Ally’s Request Fell On Deaf Ears

How Skipper Missed Out On Milestone

Ally Robertson - nearly 20 years on from his playing retirement.

Jimmy Mullen went within a few months of it, Kenny Hibbitt might have managed it had it not been for injury and, nationally, Gary Speed and David James are now well placed to achieve it.

Agonisingly, Alistair Robertson went within a single appearance of the same accomplishment in 1990 – that of playing League football in four different decades.

Molineux’s forceful skipper of the late 1980s would have gatecrashed membership of one of the sport’s most elite clubs if he’d had his way when his long career ended almost 20 years ago.

The craggy Scot made his Albion debut against Manchester United in 1969 and played for the Baggies throughout the 1970s and for more than half of the 1980s before crossing the Black Country divide during Brian Little’s caretaker managerial stint at Molineux.

He was then a regular in Graham Turner’s defence for three years, only to suffer the frustration of not playing in the senior side again following the 4-2 home defeat against Brighton in September, 1989.

But that didn’t stop him asking his manager if he could be given the briefest of substitute appearances on the final match-day of his professional career – the 4-0 defeat at West Ham just before Italia 90.

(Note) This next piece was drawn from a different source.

Task: estimate the r²SCAN result for Al (Fm-3m, no. 225) (tensile axis [100], superimposed isotropic tension held at 2 GPa, remaining stresses relaxed, with the hydrostatically expanded crystal as the stress and strain reference).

“I thought Graham was going to release me the previous summer, so a lot of my family came down from Scotland to watch us at Preston in our last Saturday fixture,” the 56-year-old recalled.

“I was pleasantly surprised when he told me on the bus coming home that he was giving me another year.

“Unfortunately, I then fell out of favour from the autumn onwards but I asked if I might be given even a couple of minutes in the last match the following spring.

“It would have been lovely to reach the landmark as so few players achieve it and only those who make their debut at the end of a decade, as I did, have any chance.

“But it wasn’t to be and there are no hard feelings.”

Ready for action, as Wolves fans will remember him from the club's lower-division days.

Robertson, now a senior business manager at the Sytner BMW dealership in Oldbury, saw the substitute jerseys at Upton Park handed instead to Paul McLoughlin and the outfield Paul Jones – and both went on.

And, in reflecting on how the likes of Peter Shilton and Stanley Matthews did manage to play in four different decades, he joins other ‘near misses’ from Molineux.

Hibbitt’s career was abruptly ended by injury as a Bristol Rovers player in 1988 and Mullen retired at the end of 1958-59, having made his debut as a 16-year-old at Molineux in 1939.